#### [WORK REQUIRED]
Check the numbered statements against the blog post on re-starting your writing after a break. For each one, answer yes if it agrees with the post or no if it does not, and quote the words that decide it.
1. The temperature was -7 celsius when the writer drove to the gym that morning.
2. The writer's book is already finished.
3. The poem the writer mentions writing at sunrise has seven lines.
··· PROVIDED PASSAGE ···
Start with the Small Moments...
How to Re-Start Your Writing After a Break
It’s January 6th as I write this. In the magical Southwest of England, there’s frost on the ground that’s been icy all day. This morning’s temperature was -7 celsius when I drove down country roads to the gym. All the roads here are country roads. It’s one of the things I love about my location - all the roads are green! Except today, when they are white and glittering.
Outside, the sun has dropped below the horizon and it’s getting dark. The light is certainly returning, but we have a few more weeks of long nights ahead until Imbolc and the Aries Equinox. That means more time to see the stars. More moonlight than daylight, perhaps.
This is the time for deep dreaming.
It’s the final day of the Epiphany Oracles - the Days Out of Time that belong neither to the new year nor the old. The liminal days that were added to the calendar to make it fit with manipulated time.
Capricorn Season, Yule, invites us to dream deeply with the Earth and Stars.
If you’re not feeling ready for back-to-business, especially with the world as it is, and you would rather be writing through this threshold of liminality - you are not alone. The Bear dreams deep in the belly of the cave.
So how do you re-start your writing after the festive break, and how do you weave your creative practice within all the external responsibilities that are vying for your renewed attention?
Start with the Small Moments.
Here’s what I wrote earlier today after a walk in the afternoon light:
Early January, 2026. My book is not finished and I am angry and frustrated with myself. I felt a creative portal of inspiration opening up within me as I floated in the liminal space of Yule Season. Then back to business like a freight train hitting and I’m watching my creative vision slowly fade. So I am learning to rewrite my creative story. To release my own frustration with writers’ block. I know that to cultivate that thread of creativity, I must write every day. Even a little. And it starts from a foundation of sufficiency, not scarcity.
Believing I haven’t got time for my own writing only continues to perpetuate that reality. I notice in myself that fear and anxiety stem from this story of lack. I’m afraid of my own creative failures. I’m anxious that there isn’t enough time. I sink into a low depression about not writing.
To lift myself from this, I start writing. Small things. A seven-line poem at sunrise.
Poem by Sally-Shakti Willow
I notice the abundance I already have. I’ve written something today. That’s my daily writing practice. My creativity exists because I am cultivating it. I smile and say hello on my walk, and I notice that I am blessed to be out in the sun and the ice, walking among friends in my town.
As I open into this new mindset of sufficiency, of already having enough, my body relaxes, my mind comes alive. And I start to compose this piece. This writing that’s born from the writing I have already written.
Here’s the mindset shift: instead of believing I haven’t got enough time to write and create, I will find small moments for writing and creativity wherever they already exist.
And they are everywhere, when I look! Then I allow myself to write – something small and simple, that doesn’t have to be a big thing or lead anywhere important. With the intention of connecting with these moments at any time throughout the day, and seeing where they take me.
Sometimes, I feel too constricted to block out big chunks of writing time. That’s not how my reality works at the moment. When I lose focus on the small moments, I forget the abundance of creative possibility that’s always already around me. At those times, I lose connection with myself. I start believing that only the big blocks matter. That I should be writing my book and giving it my undivided attention. That works sometimes. It’s necessary at certain times in the process. But the biggest builder of regular, consistent creativity – the thread that keeps me connected with my dreams – is giving myself the permission and ability to start with the small moments, and notice the abundance I already have.
··· PROVIDED DATA ···
First-principles data

optB88-vdW gives carbon (#194) (graphitic lattice, [2$\bar{1}$$\bar{1}$0] shear loading on (0001), otherwise stress-free) (remark: so low a stress is rough, and there may be a later peak) a true shear stress (at 14% shear strain) of 0.15 GPa and a true shear stress (at 17.5% shear strain) of 0.04 GPa.

r²SCAN predicts that an interstitial molybdenum atom (Mo$_{i}$) in 4H-silicon carbide (M$_{tot}$ = 3 μ_B at q = +3, M$_{tot}$ = 2 μ_B at q = +2) (remark: the spin is unsure; such barriers missed their lab check, and real ones can be far lower) has a classical capture barrier from the configuration-coordinate curves (hole capture at charge +2) of 0.05 eV and a Marcus capture barrier (hole capture at charge +2) of 0.05 eV.

LDA predicts that the 8-formula-unit anatase TiO$_2$ cell containing 2 Sr_Ti and 2 oxygen vacancies (V_O) (stress-free P$\bar{1}$ cell, most stable atomic arrangement found, axes from the ideal anatase unit cell (a ≤ b)) (remark: the same calculation in PBEsol on the r2SCAN+rVV10 structure missed its lab check; the anatase cell is probably only metastable; the anatase cell is partly reconstructed) has an optical permittivity along a of 4.53, an optical permittivity along b of 4.22 and an optical permittivity along c of 4.69.

r²SCAN predicts that interstitial P in amorphous Ta$_{36}$Si$_{14}$N$_{50}$ (relaxed from the largest voids, site-averaged) (remark: not checked against measurements; a learned potential made the glass; the glass settled further at some sites) has a solution energy (against bulk P) of 0.39 eV.

HSE06 + Boltzmann transport with a constant mean free path predicts that Y$_3$Ni$_7$B$_2$ (#194) (r2SCAN-optimized geometry) (remark: the same calculation in r2SCAN missed its lab check) has an ordinary weak-field Hall coefficient at 295 K (negative if electron-like) (field along a) of -4.48 ×10⁻¹⁰ m³/C, an ordinary weak-field Hall coefficient at 295 K (negative if electron-like) (field along c) of -7.91 ×10⁻¹⁰ m³/C and an ordinary weak-field Hall coefficient at 295 K (negative if electron-like) (averaged over directions) of -5.62 ×10⁻¹⁰ m³/C.

r²SCAN predicts that wurtzite Al0.67Sc0.33N with Zn on 2.08% of the cation sites and Si on 2.08% of the cation sites (stress-free, one quasi-random Al30Sc16SiZnN48 cell, single domain) (remark: the same calculation in r2SCAN+rVV10 missed its lab check) has a piezoelectric constant d33 of 20.2 pm/V, a piezoelectric constant d31 of -7.3 pm/V, a piezoelectric constant d15 of -2.4 pm/V and a piezoelectric constant d33,f of a clamped film (along c) of 11.32 pm/V.

PBE0-D3(BJ) on r2SCAN+rVV10 geometries gives the reaction Hf-N + NH3 → Hf-NH2 + H-N of one molecule with one Hf-N bond in Hf$_2$Si$_2$O$_5$N$_2$ (amorphous) (one typical bond, r = 2.38 Å, θ(Hf–N–X) = 94°/96°/141°, nearest neighbors of attacked Hf: 4 O and 2 N, of leaving N: 2 Si and 2 Hf) (remark: a learned potential made the glass; the highest of 2 saddles) a theoretical gap of the cell at Γ (at the transition state) of 4.89 eV.

HSE06-D3(BJ)//r2SCAN+rVV10 gives the reaction Y* + ZrCl4(g) → [1 Zr in Y's place, with 1 Cl adsorbed]* + YCl3(g) at a top Y atom (originally bonded to 5 O) on clean bixbyite Y$_2$O$_3$(111) (periodic surface cell, 1.94 nm² in area) (remark: not checked against measurements) a reaction energy of the conversion of -2.02 eV.

r²SCAN predicts that wurtzite GaN ((0001) film at +2% biaxial strain) (remark: not checked against measurements) has a lattice constant a of 3.247 Å and a lattice constant c of 5.135 Å.

PBEsol gives perovskite CaTiO$_3$ with 2 Ca replaced by La and 2 Ti by Al in a supercell of 8 formula units (space group P1, single quasi-random configuration, relaxed stress-free cell) (remark: not checked against measurements) a lowest zone-center optical phonon (40-atom cell, no LO-TO splitting) of 68 cm-1 and a highest zone-center optical phonon (40-atom cell, no LO-TO splitting) of 800 cm-1.

r²SCAN predicts that the bismuth-silicon pair (Bi$_{Si}$–Si$_{i}$) in silicon (charge +1, Cs symmetry, atom: the defect's Si, with 6 Si and 1 Bi as neighbours) has a single-atom (Einstein) wavenumber (stiffest axis, with all other atoms held) of 322 cm-1, a single-atom (Einstein) wavenumber (middle axis, with all other atoms held) of 269 cm-1, a single-atom (Einstein) wavenumber (softest axis, with all other atoms held) of 243 cm-1 and a single-atom (Einstein) wavenumber (stiffest axis, with all other atoms held, 64-site cell, one k-point) of 330 cm-1.

r2SCAN+rVV10 predicts that a Pca2_1 Hf$_{0.5}$Zr$_{0.5}$O$_2$ (011) slab in vacuum (8 cation layers) (polar axis c, Hf and Zr in alternate planes, with 2 × (F⁻ added on the positive face and O replaced by F on the negative face) per 37 Å² cell, faces named by its polarization as cut) (remark: not checked against measurements) has an energy of the crystal that it was cut from relative to the bulk monoclinic (P21/c) phase of 38.7 meV per cation.

r2SCAN+rVV10 gives the reaction Hf-O + HCl → Hf-Cl + H-O of one molecule with one Hf-O bond in amorphous HfSiO4 (at one 1.99 Å bond picked for a low transition state, with the attacked Hf bonded to 5 O, and the leaving O to 1 Si and 1 Hf at an angle of 109° to the bond, at the transition state) (remark: a learned potential made the glass; the attacked bond doesn't fully break) an imaginary wavenumber with the rest of the glass held still of 337 cm-1, a distance from the attacked Hf to the leaving O of 2.09 Å, a distance from the attacked Hf to the molecule's Cl of 2.84 Å, a distance from the molecule's Cl to the transferred H of 1.47 Å and a distance from the leaving O to the transferred H of 1.32 Å.

CCSD(T)//ωB97X-D3(BJ) predicts that the gas-phase dissociative electron attachment e⁻ + TeMe → Te + CH3⁻ (remark: not checked against measurements) has a thermochemical threshold energy at 0 K of 2.14 eV.

r2SCAN ΔSCF on r2SCAN+rVV10 geometries gives a W atom (in C8H19N2OW; bonded to 2 N and O, and to O of the surface) of the adsorbed product of the step O-W(NtBu)2(NMe2)* + H2O → O-W(NtBu)2(OH)* + HNMe2 (earlier: W(NtBu)2(NMe2)2 binds at O-H and loses NMe2 as HNMe2) on α-cristobalite SiO2(101) with 4.9 single silanols per nm² (coverage 0.61 per nm²) (remark: not checked against measurements; the product may have lower forms; less sure for a transition metal in a compound) a core-level W 4f7/2 binding-energy shift (relative to W bonded to 4 N in gaseous W(NtBu)2(NMe2)2) of 1.22 eV, an initial-state part of the W 4f7/2 shift (relative to W bonded to 4 N in gaseous W(NtBu)2(NMe2)2) of 1.50 eV and a final-state (screening) part of the W 4f7/2 shift (relative to W bonded to 4 N in gaseous W(NtBu)2(NMe2)2) of -0.28 eV.

RPBE//rev-vdW-DF2 gives the Al(CH$_3$)$_3$Cl/Rh(111) adsorption system (remark: the same calculation in rev-vdW-DF2 missed its lab check; a pose with a barely broken bond is lower; some starts fell apart, so it may be short-lived) a formation energy (against Al(s), CH4(g), HCl(g) and H2(g)) of 1.29 eV.

rev-vdW-DF2 gives CH$_2$N on the Co/Si-terminated (100) surface of CoSi a shortest bond from adsorbate C to surface Co of 2.04 Å, a shortest bond from adsorbate N to surface Si of 1.84 Å, a shortest bond from adsorbate N to surface Co of 1.94 Å, a C-H bond length within the adsorbate of 1.09 Å and a C-N bond length within the adsorbate of 1.38 Å.

r2SCAN on HSE06 geometries gives the germanium-vacancy pair (Ge$_{Si}$–V$_{N}$) in β-silicon nitride (charge -2, spin 1/2, on the N site with 3 Si at a mean 1.74 Å, about Cs symmetry, nucleus: Ge with 3 N at 2.01 to 2.15 Å and 2 Si at 2.43 Å, part of the defect and with the most spin) (remark: the isotropic part lacks core polarization) an isotropic ⁷³Ge hyperfine coupling a of -503 MHz and an axial ⁷³Ge hyperfine coupling b (A∥ = a + 2b) of -10.4 MHz.

transition-state theory with Eckart tunneling on ωB97M-V//ωB97X-D3(BJ) predicts that the protolytic ligand substitution of WCl6(g) with (CH3)2NNH2(g) that produces W(CH3N(CH3)NH)Cl5(g) and releases HCl(g) (remark: this method missed its lab check on rates) has a log10 of the rate constant in cm³ molecule⁻¹ s⁻¹ (100 °C, high-pressure limit) of -24.0, a log10 of the rate constant in cm³ molecule⁻¹ s⁻¹ (200 °C, high-pressure limit) of -22.2, a log10 of the rate constant in cm³ molecule⁻¹ s⁻¹ (300 °C, high-pressure limit) of -21.0 and a log10 of the rate constant in cm³ molecule⁻¹ s⁻¹ (400 °C, high-pressure limit) of -20.1.

HISS gives a Si dangling bond (backed by two C and one N) near the interface of nitrided SiO2 on 4H-SiC(11-20) (0.6 Å into the 4H-SiC from interface 2, total charge 0, reaction: Si-H → H in one of that atom's back bonds) (remark: one path at one site in one model; the same calculation in HSE06 missed its lab check) a forward barrier of 3.42 eV, a reverse barrier of 0.54 eV and a reaction energy (final less initial state) of 2.88 eV.

RPBE//rev-vdW-DF2 predicts that the decomposition of chemisorbed or physisorbed CH$_2$CHCC to surface-bound CHCHCC and H on Al/Co-terminated CoAl(110) (remark: not checked against measurements) has a reaction energy (each species adsorbed separately) of -0.38 eV.

PBE0-D3(BJ) predicts that gaseous B(SiCl3)Cl2 has a B-Si distance (centre to ligand) of 2.015 Å, a B-Cl distance (centre to ligand) of 1.733 Å, an intrinsic atomic orbital charge on the central B of -0.10 e and a Bader charge on the central B of 0.86 e.

PBEsol predicts that a (001)-oriented SrTiO$_3$/CaZrO$_3$ perovskite superlattice (1 and 1 cation planes in turn, stress-free, space group Pc, pseudocubic axes a ≤ b) (remark: the same calculation in r2SCAN+rVV10 missed its lab check; the cell is polar, so this may be a frozen ferroelectric's response; omits the quantum motion that keeps real SrTiO3 non-polar) has a soft-mode frequency along a of 49 cm-1, a soft-mode frequency along b of 49 cm-1, a soft-mode frequency along c of 49 cm-1, a soft-mode share of the ionic permittivity along a of 0.24, a soft-mode share of the ionic permittivity along b of 0.24 and a soft-mode share of the ionic permittivity along c of 0.53.

ωB97M-V//r2SCAN+rVV10 gives an inhibitor layer of phenylphosphonic acid (bound by PhPO3H2 + OH* → PC6H5O3* + H* + H2O) on amorphous HfO$_2$ with 6.7 OH per 100 Å² of surface (1.19 nm² of surface per supercell) (remark: r2SCAN+rVV10 missed its lab check on layers' densities and losses; one patch of a glass that a learned potential made; the first product reacted further) a reaction energy per added molecule (from 0 to 0.8 per nm²) of -1.96 eV, a reaction energy per added molecule (from 0.8 to 1.7 per nm²) of -2.06 eV, a reaction energy per added molecule (from 1.7 to 2.5 per nm²) of -2.28 eV, a reaction energy per added molecule (from 2.5 to 3.3 per nm²) of -1.17 eV and a reaction energy per added molecule (from 3.3 to 4.2 per nm²) of -0.14 eV.

PBE0-D3(BJ)//ωB97X-D3(BJ) predicts that the gas-phase dissociative ionization e⁻ + InO → In⁺ + O + 2 e⁻ (remark: not checked against measurements) has a thermochemical threshold energy at 0 K of 9.11 eV.

detailed balance with unit sticking on RPBE//rev-vdW-DF2 gives AlH(N(CH3)2)2 adsorbed on Al-terminated RuAl(100) (remark: the same calculation in rev-vdW-DF2 missed its lab check on binding energies) a log10 of the desorption rate constant in s⁻¹ (200 °C) of 0.1, a log10 of the desorption rate constant in s⁻¹ (300 °C) of 3.5 and a log10 of the desorption rate constant in s⁻¹ (400 °C) of 5.9.

ωB97M-V//ωB97X-D3(BJ) gives gaseous AsO(OH)2 (name: dihydroxooxoarsenic) (remark: spin-contaminated) a O 2p share of the orbital emptied by vertical ionization of 72 %, a As 4s share of the orbital emptied by vertical ionization of 13 %, a As 4p share of the orbital emptied by vertical ionization of 10 % and a root-mean-square radius of the orbital emptied by vertical ionization of 1.6 Å.

PBE0-D3(BJ)//ωB97X-D3(BJ) gives the gas-phase dissociative electron attachment e⁻ + Ta(OMe) → Ta + OCH3⁻ (remark: not checked against measurements; includes a large, rough spin-orbit shift; an atom's spin-orbit lowering may be too small) a thermochemical threshold energy at 0 K of 2.89 eV.

HSE06 on r2SCAN geometries gives an In atom (with a share of the trapped electrons; neighbours O at 2.13, 2.23, 2.25 and 2.27 Å; nearest metal Zn at 2.78 Å; 1.54 Å from the defect) at an O vacancy holding one H (charge -1; as H on metal; the missing O was bonded to 2 In and 2 Ga; nearest metals In at 1.5 Å, Zn at 1.7 Å, In at 2.3 Å, Ga at 2.8 Å and Ga at 3.7 Å) in amorphous indium gallium zinc oxide with an atomic ratio of In:Ga:Zn = 4:2:3 (remark: such values missed their lab check, which had only other elements; a learned potential made the glass; metals trap two of the electrons, and in HSE06 such forms are almost never as stable as charge +1) a quadrupole coupling C_Q of ¹¹⁵In of 257 MHz and a field-gradient asymmetry η of 0.13.

HISS predicts that an undercoordinated Si atom with three O neighbours near the interface in model 3 of SiO$_2$ on Si(001) (3.6 Å into the amorphous SiO$_2$ from interface 2, E$_F$ at the VBM of Si, vs. H$_2$ molecules) (remark: one site in one model; not checked against measurements) has a formation energy from the H-passivated site (charge +1) of 1.76 eV, a formation energy from the H-passivated site (charge 0) of 2.04 eV and a formation energy from the H-passivated site (charge -1) of 4.31 eV.

HSE06 on r2SCAN geometries gives a Ga atom (bonded to 4 O; 1.91 Å from the defect) at an O vacancy (charge +2; the missing O was bonded to 3 Ga; nearest metals Ga at 1.9 Å, Ga at 1.9 Å, Ga at 2.4 Å, Zn at 2.7 Å and Zn at 3.1 Å) in amorphous In-Ga-Zn oxide (In:Ga:Zn = 1:3:2) (remark: such values missed their lab check; a learned potential made the glass) a quadrupole coupling C_Q of ⁷¹Ga of -27.5 MHz.

optB88-vdW//rev-vdW-DF2 predicts that the reaction Ir(MeCp)(cod)* → Ir(cyclo[C(CH2)CHCHCHCH])(cod)* + H* on Ir(111) precovered with 0.6 (MeCp) per nm² (1.61 nm² cell, cod: 1,5-cyclooctadiene) (remark: the same calculation in rev-vdW-DF2 missed its lab check on clean surfaces' barriers; any barrier to entering the layer is left out) has an energy of the transition state relative to the gas-phase reactant of -0.45 eV.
···
#### [EXERCISE SOLUTION]
1. Yes: "This morning’s temperature was -7 celsius when I drove down country roads to the gym."
2. No: "My book is not finished"
3. Yes: "A seven-line poem at sunrise."